Posted: Fri May 21, 2010 11:38 pm
by Destichado
I got a wild hair the other day to make a late 15th century styled belt buckle that could be worn on a modern belt. Having nothing appropriate in the way of materials, I grabbed a piece of 3/8" bar stock and started smithing.
Sometime around the two dozenth upsetting and drawing down, I seem to have taken leave of my senses, and decided to eschew any blatantly modern tools like welders and grinders and flexible shaft tools and do it all by hand with techniques the medievals would be familiar with.
It still needs finish sanding.

Image (pics are links) Image

Holy smokes, what a project! That much forging on this small an object ought to be against some kind of law! Image Never Again! ...or at least not until enough time passes that I forget how much fiddling with this little thing sucked.
...turned out kinda nice, though.



Even more recently, a series of unusual events has given me cause to want to use the buckle in a reenactment/SCA context.
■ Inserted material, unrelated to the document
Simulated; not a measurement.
{"formula": "TiPt", "space_group": "Pmma", "property": "relaxed structure and ground state", "method": {"name": "vdW-DF2", "program": "VASP 6.6.1", "in_general": "The crystal is relaxed with density functional theory in VASP, a plane-wave PAW code, using vdW-DF2, a nonlocal van der Waals functional, with spin. DFT starts from a learned potential's guess (PET-MAD or PET-OMat) where that lies near the starting structure, and from the starting structure too where the guess goes far. A few collinear magnetic orders are tried wherever a moment survives, and the relaxation keeps the starting symmetry unless such an order lowers it. All this is at 0 K, for perfectly ordered crystals, without zero-point energy, spin–orbit coupling or a Hubbard U. VASP gives the energies, forces and stresses, and our own optimiser moves the atoms and the cell, with the stress corrected for the finite cutoff."}, "values": {"volume_Å3_per_atom": 16.88, "density_g_per_cm3": 11.95, "formation_energy_eV_per_atom": -0.89, "band_gap_eV": 0.0, "magnetic_order": "none"}, "structure": {"cell": {"a": 4.761, "b": 2.844, "c": 4.987}, "sites": [["Ti", "2e", 0.25, 0, 0.2023], ["Pt", "2f", 0.25, 0.5, 0.6961]], "relaxed_in": "vdW-DF2", "starting_structure": "a calculated one from the Materials Project", "before_relaxation": {"space_group": "Pmma", "cell": {"a": 4.6, "b": 2.768, "c": 4.85}, "sites": [["Ti", "2e", 0.25, 0, 0.1988], ["Pt", "2f", 0.25, 0.5, 0.6878]]}}, "notes_on_the_results": {"notes": ["Relaxed TiPt: space group Pmma, 4 atoms in the primitive cell, 16.88 Å³ per atom, 11.95 g/cm³", "Neighbours: Ti has 8 Pt (4 at 2.82, 2 at 2.84 and 2 at 2.90 Å) and 4 Ti (2 at 2.84 and 2 at 3.12 Å) [anticuboctahedron]. Pt has 8 Ti (4 at 2.82, 2 at 2.84 and 2 at 2.90 Å) and 4 Pt (2 at 2.84 and 2 at 3.08 Å) [anticuboctahedron].", "Formation energy: −0.890 eV per atom, from hcp Ti (space group P6_3/mmc) and fcc Pt (space group Fm-3m).", "Magnetism: no moments. No lower state came from starting with parallel or opposed spins.", "Band gap (vdW-DF2): none, so it is a metal. The density of states at the Fermi level, averaged over about 0.1 eV, is 1.22 per eV per atom."]}, "run_times": {"this_calculation": ["VASP, vdW-DF2 single point, 9 runs (light settings): from 26 s (4 atoms, 72 k-points, spin-polarised) to 2.0 min (4 atoms, 350 k-points, spin-polarised) on 16 vCPUs, summing to 11 min.", "The learned potential PET-OMat, finite-difference Hessian to precondition DFT's relaxation, 2 runs (4 atoms): 10 to 11 s each on 4 vCPUs (AMD EPYC).", "VASP, vdW-DF2 relaxation, 2 runs (4 atoms): 2.8 min (300 k-points, 5 steps) and 4.4 min (1,568 k-points, 3 steps) on 16 vCPUs.", "VASP, vdW-DF2 single point with band energies (4 atoms, 648 k-points, bands at 292 k-points): 85 s on 16 vCPUs (AMD EPYC).", "Together these used 5.4 vCPU-hours."]}}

In the late 15th, a 11/2" belt would be considered unusually, unfashionably large for a man, except, it seems, on certain swordbelts made around the turn of the century. Could be worse.
Fortunately, studs, keepers and bezels seem to be present, if not common, for both women's and men's belts in the late 15th.

I'm done smithing tiny hardware for a while, and given the big steel buckle, I don't think I can get away with using brass. yea, nay?
Are there any sources of steel/cast iron belt hardware out there? Or hardware that can be adapted for use on a belt? I'd really prefer not to go with pewter, but if I must, what would be good sources for it?